Using the business skills she learned through Young Women in Enterprise, 24-year-old Cecilia Katungwa (left) launched a a shop selling knitted goods. 

TechnoServe recently received a new grant from the Nike Foundation to continue an initiative to economically and socially empower young women in Kenya through 2012. The Young Women in Enterprise (YWE) program helps more than 3,000 adolescent girls and young women, ages 15 to 22, in low-income areas of urban Kenya, so they can avoid problems such as HIV/AIDS and go on to create employment-generating, women-owned businesses that support Kenya’s communities.

The YWE program comprises four components: training on using tools to plan, implement, and manage a small business; links to financing, with an emphasis on the importance of savings; mentorship guided by leading women entrepreneurs, among others; and mini-business plan competitions, which identify promising business ideas and enable talented entrepreneurs to further advance their businesses.

The program, originally piloted in 2005, has already made a big difference in people’s lives.
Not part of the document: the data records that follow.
O 1.812 6.864 7.774
Si 3.929 9.813 7.843
O 10.941 10.037 7.774
O 0 2.816 7.898
O 9.129 5.989 7.898
O 5.402 9.162 7.898
O 1.675 12.335 7.898
Si 5.232 0.017 8.345
O 2.383 1.84 8.29
Si 1.505 3.19 8.345
O 11.512 5.013 8.29
Si 10.634 6.363 8.345
O 7.785 8.186 8.29
Si 6.907 9.536 8.345
O 4.058 11.358 8.29
O 7.806 2.577 8.414
O 4.078 5.75 8.414
O 0.351 8.923 8.414
O 9.481 12.096 8.414
Si 1.649 8.063 8.849
Si 9.105 1.718 8.856
O 10.407 2.673 8.865
Si 5.379 4.895 8.853
O 6.681 5.849 8.862
O 2.951 9.022 8.863
Si 10.782 11.237 8.855
O -0.776 12.196 8.862
O 5.218 0.665 9.826
O 1.513 3.825 9.825
O 10.65 7.002 9.825
O 6.948 10.194 9.814
O 1.453 7.464 10.334
O 8.904 1.145 10.357
O 5.199 4.343 10.361
O 10.612 10.656 10.354
O 5.47 8.515 11.177
Si 6.265 9.923 11.242
Si 4.544 0.449 11.274
O 0.046 2.179 11.26
Si 0.836 3.594 11.266
O 9.223 5.329 11.258
Si 9.988 6.758 11.271
O 1.685 11.737 11.262
O -0.176 4.811 11.589
O 8.96 7.959 11.602
O 5.23 11.121 11.572
O 3.574 1.677 11.654
Si 9.383 1.34 11.895
Si 5.675 4.57 11.894
Si 1.935 7.695 11.862
Si 11.069 10.868 11.897
O 10.854 0.731 12.131
O 7.137 3.945 12.148
O 3.414 7.095 12.1
O 2.056 9.269 12.189
O -0.32 10.259 12.182
O 9.486 2.899 12.29
O 5.805 6.137 12.272
Si 4.951 7.502 12.34
O -1.675 12.437 12.258
O 5.737 0.424 12.374
Si 12.399 1.12 12.388
O 1.994 3.629 12.389
Si 8.688 4.299 12.399
O 11.152 6.802 12.395
O 7.406 9.944 12.384
Si 1.234 10.644 12.379
Si -0.387 5.931 12.745
Si 8.733 9.086 12.748
Si 5 12.254 12.695
O 8.332 0.526 12.837
Si 3.337 2.822 12.787
O 4.608 3.819 12.844
O 0.893 6.92 12.825
O 9.999 10.087 12.827
O 5.154 8.268 13.768
O 1.618 11.255 13.824
O -0.249 1.785 13.857
O 8.92 4.981 13.858
O 4.613 11.436 14.099
O 3.008 2.184 14.236
H 9.816 4.92 14.214
O -0.735 5.218 14.164
H 6.01 8.151 14.201
O 8.379 8.379 14.169
H 4.916 10.513 14.156
H 0.603 1.64 14.286
H -0.286 4.396 14.383
H 8.787 7.531 14.369
H 3.74 2.022 14.849
Hf 2.645 11.7 15.392
Cl 5.676 1.173 15.623
Cl 3.54 9.821 16.445
Cl 0.849 12.12 16.817

A slab (Cl3H15HfO64Si32), relaxed in r2SCAN+rVV10 with the first 40 atoms held:
115
Lattice="12.8567 0 0 -2.0524 12.6918 0 0 0 22.5" pbc="T T F"
H 7.08 2.814 6
H 3.353 5.987 6
H -0.375 9.16 6
H 8.755 12.333 6
H 1.73 0.184 6.474
H 10.859 3.357 6.474
H 7.132 6.53 6.474
H 3.405 9.703 6.474
O 5.86 1.102 7.332
O 2.133 4.275 7.332
O 11.262 7.448 7.332
O 7.535 10.621 7.332
Si 6.589 2.542 7.355
Si 2.862 5.715 7.355
Si -0.866 8.888 7.355
Si 8.264 12.061 7.355
Si 2.254 0.295 7.843
O 9.267 0.518 7.774
Si 11.383 3.467 7.843
O 5.539 3.691 7.774
Si 7.656 6.64 7.843
O 1.812 6.864 7.774
Si 3.929 9.813 7.843
O 10.941 10.037 7.774
O 0 2.816 7.898
O 9.129 5.989 7.898
O 5.402 9.162 7.898
O 1.675 12.335 7.898
Si 5.232 0.017 8.345
O 2.383 1.84 8.29
Si 1.505 3.19 8.345
O 11.512 5.013 8.29
Si 10.634 6.363 8.345
O 7.785 8.186 8.29
Si 6.907 9.536 8.345
O 4.058 11.358 8.29
O 7.806 2.577 8.414
O 4.078 5.75 8.414
O 0.351 8.923 8.414
O 9.481 12.096 8.414
Si 9.099 1.718 8.851
O 10.407 2.669 8.865
Si 5.379 4.892 8.857
O 6.68 5.848 8.862
Si 1.652 8.069 8.856

Si 3.547 2.886 1.192
Si 0.67 3.632 1.231
Si 2.7 5.842 1.193
Si 1.468 0.748 1.334
Si 5.717 5.124 1.309
Si 7.869 7.308 1.333
Si 4.86 8.08 1.341
Si 1.883 8.831 1.344
Si 7.022 10.32 1.284
Si 4.016 11.049 1.349
Si 6.573 2.178 1.359
Si 8.745 4.316 1.377
Si -0.157 6.536 1.399
Si 9.989 9.512 1.371
Si 9.638 1.391 1.47
C 3.629 2.907 3.174
C 0.607 3.619 3.236
C 5.733 5.119 3.216
C 2.79 5.86 3.181
C 7.879 7.321 3.23
C 4.88 8.078 3.233
C 1.901 8.812 3.242
C 7.03 10.315 3.205
C 4.029 11.041 3.242
C 1.461 0.666 3.26
C 9.601 1.403 3.319
C 6.587 2.158 3.252
C 8.737 4.36 3.263
C -0.234 6.592 3.297
C 9.996 9.533 3.262
Si 3.172 1.194 3.837
Si 5.299 3.394 3.843
Si 2.329 4.132 3.792
Si 7.445 5.596 3.845
Si 4.454 6.346 3.844
Si 1.496 7.067 3.841
Si 6.594 8.572 3.829
Si 6.162 0.436 3.855
Si 0.22 1.921 3.888
Si 8.3 2.642 3.877
Si 10.461 4.851 3.865
Si 9.589 7.808 3.877
Si 3.602 9.312 3.858
Si 0.618 10.041 3.869
Si 8.73 10.766 3.883
C 2.342 4.129 5.738
C 6.593 8.571 5.743
C 6.168 0.423 5.76
C 3.183 1.178 5.763
C 0.2 1.903 5.792
C 8.298 2.638 5.773
C 5.316 3.39 5.761
C 10.442 4.858 5.772
C 7.447 5.603 5.753
C 4.467 6.352 5.758
C 1.493 7.08 5.758
C 9.581 7.819 5.778
C 3.608 9.309 5.768
C 0.62 10.033 5.782
C 8.724 10.766 5.779
Si 1.478 0.676 6.389
Si 9.584 1.405 6.375
Si 6.587 2.146 6.372
Si 3.61 2.9 6.375
Si 0.639 3.635 6.365
Si 8.734 4.369 6.364
Si 5.736 5.118 6.364
Si 2.764 5.847 6.372
Si -0.218 6.585 6.36
Si 7.868 7.334 6.359
Si 4.888 8.074 6.371
Si 1.905 8.802 6.382
Si 10.01 9.539 6.391
Si 7.017 10.285 6.386
Si 4.033 11.033 6.382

Joining a local YWE club was the impetus 24-year-old Cecilia Katungwa needed to stitch together her entrepreneurial vision of selling knitted goods. One of six siblings, Cecilia became responsible for her family’s welfare after her parents died. She managed to attain a secondary school education but lacked a steady income. Through YWE, she learned new business skills and used them, together with the $640 in seed capital she won in the YWE business plan competition, to launch a shop for her products. It currently employs two other young women. Cecilia believes that within 10 years she will be running a very successful business with many employees and locations.

The business skills, support network and life skills – such as HIV/AIDS awareness and prevention – obtained through YWE create new economic opportunities for participants such as Cecilia, helping them avoid the vulnerability that too often leads girls to become child brides or at risk for HIV/AIDS.

“Because of my business, I have choices that help keep me safe and HIV-free,” Cecilia says. “And today, I employ other girls from Nairobi’s slums so I can pass on what I learn and keep them HIV-free too.”